Edwards and lawmakers are still negotiating on how to fix the budget hole, created by expiring tax hikes passed two years ago that fall off the books June 30. Eliminating sales tax breaks and temporarily extending part of the fifth penny of sales tax have been floated as tax measures palatable to the Republican-led House, where much of the disagreement between the Legislature and Governor stems.
Most of the tax measures on the table, said Edwards, come from a task force that offered a host of recommendations on improving the tax code and stabilizing the budget.
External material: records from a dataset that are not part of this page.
- GeIr₂RuSiTi₂ (space group Cc, monoclinic), (111)-oriented surface: r2SCAN (remark: may be polar) γ_surf 2.36 J m-2
- silver metaantimonate (space group Cmcm, orthorhombic), (041)-oriented surface: r2SCAN (remark: may be polar) γ_surf 0.94 J m-2
- B₈Ti₂V (space group C2/m, monoclinic), (001)-oriented surface: r2SCAN γ_surf 2.16 J m-2
- CaMgAlPN4 (space group Pc), (110) surface: r2SCAN (remark: may be polar) γ_surf 1.42 J m-2
- LaNiGe2 (space group Cmcm), (131) surface, no spin: r2SCAN γ_surf 1.09 J m-2
- MgRu₂Zr (space group Fm3̄m, cubic), (111)-oriented surface: r2SCAN γ_surf 2.15 J m-2
- In₂O₇Ti₂ (space group Fd3̄m, cubic), (211)-oriented surface: r2SCAN (remark: perhaps lowered by a distortion) γ_surf 0.96 J m-2
- hexagonal magnesium diboride, (0001)-oriented surface: r2SCAN+rVV10 γ_surf 2.27 J m-2
- Bi₂O₃₂Sn₂₃Sr₇ (space group P1, triclinic), (11̄0)-oriented surface: r2SCAN γ_surf 0.36 J m-2
- FeGe₂Pr (space group P1̄, triclinic), (010)-oriented surface: r2SCAN γ_surf 1.01 J m-2
- Cs2Ni5Mn2Al2O14 (space group P-1), (001) surface: r2SCAN+U+rVV10 γ_surf 0.16 J m-2
- In₈MoSb₁₅Sn₃TeZn₄ (space group Pm, monoclinic), (111)-oriented surface: r2SCAN+rVV10 γ_surf 0.66 J m-2
- langasite-type calcium gallogermanate, (112̄1)-oriented surface: r2SCAN (remark: may be polar) γ_surf 1.21 J m-2
- Hf₂NiRuSb₂ (space group I4̄2d, tetragonal), (100)-oriented surface, no spin: r2SCAN γ_surf 1.91 J m-2
- Mg11Zn4ScS16 (space group I4/mmm), (100) surface: r2SCAN γ_surf 0.50 J m-2
- IrLaO₃ScSiSr (space group P4/nmm, tetragonal), (001)-oriented surface: r2SCAN γ_surf 0.93 J m-2
- SSeSn₂ (space group P2₁/m, monoclinic), (011)-oriented surface: r2SCAN+rVV10 γ_surf 0.39 J m-2
- B₂CrMo (space group I4₁md, tetragonal), (110)-oriented surface, no spin: LDA γ_surf 3.33 J m-2
- Ag₂S₂SnTe₂Zn (space group Fmm2, orthorhombic), (010)-oriented surface: r2SCAN+rVV10 γ_surf 0.39 J m-2
- Ga₂GeP₄Zn (space group I4̄2m, tetragonal), (110)-oriented surface: r2SCAN γ_surf 0.91 J m-2
- Cd₂₃PtSe₂₄ (space group Cm, monoclinic), (100)-oriented surface: r2SCAN γ_surf 0.37 J m-2
- Hf2CBi2 (space group R-3m), (0001) surface: vdW-DF-cx γ_surf 0.20 J m-2
- GaIn₃Ir₄W₄ (space group P4̄3m, cubic), (111)-oriented surface: PBEsol γ_surf 2.05 J m-2
- PdCr2O6 (space group P2/m), (100) surface: r2SCAN γ_surf 1.36 J m-2
- CN₄Ta₅ (space group Amm2, orthorhombic), (053)-oriented surface: r2SCAN γ_surf 3.10 J m-2
- CoGa2Al (space group Cmcm), (110) surface: r2SCAN γ_surf 1.22 J m-2
- CHf₃N (space group R3m, rhombohedral), (011̄8)-oriented surface: r2SCAN γ_surf 2.04 J m-2
- CsRbC2O4 (space group Pmc21), (110) surface: r2SCAN+rVV10 γ_surf 0.30 J m-2
- wurtzite-stannite Cu₂GeMnSe₄, (110)-oriented surface: r2SCAN γ_surf 0.29 J m-2
- LiMgMnIn12Ga2As16 (space group Fmm2), (010) surface: r2SCAN+rVV10 γ_surf 0.72 J m-2
- Pt₃Sb (space group I4/mmm, tetragonal), (001)-oriented surface: r2SCAN γ_surf 1.08 J m-2
- Ni₃Rh₂ (space group Immm, orthorhombic), (013)-oriented surface: r2SCAN γ_surf 2.25 J m-2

Richard Carbo, a spokesman for Edwards, added the governor and lawmakers—after a productive meeting Friday—are “not far off” on reaching an agreement that covers the full shortfall, but specific amounts are not yet available on how much is left to fill.
House Speaker Taylor Barras and House GOP leader Lance Harris did not respond to requests for comment this afternoon.
Barry Erwin, president and CEO of Council for a Better Louisiana, told the Press Club of Baton Rouge today he’s “somewhat optimistic” lawmakers will avert the cliff during the special session starting next week. But he cautions solutions will probably not come in the form of permanent tax reform. Instead, he expects lawmakers to pass a combination of permanent and temporary tax hikes, along with some budget cuts.
“What I don’t expect to see if a lot of reform,” Erwin said.
Erwin, who sat on the task force that issued recommendations on the tax code and budget, said the Legislature should reduce the gap between the high sales tax and low income tax collections in Louisiana. He added the state squanders the positives of having a low tax burden because of how convoluted the tax code is.
“I just don’t think it behooves us to have the highest state and local sales tax burden in the country,” Erwin said.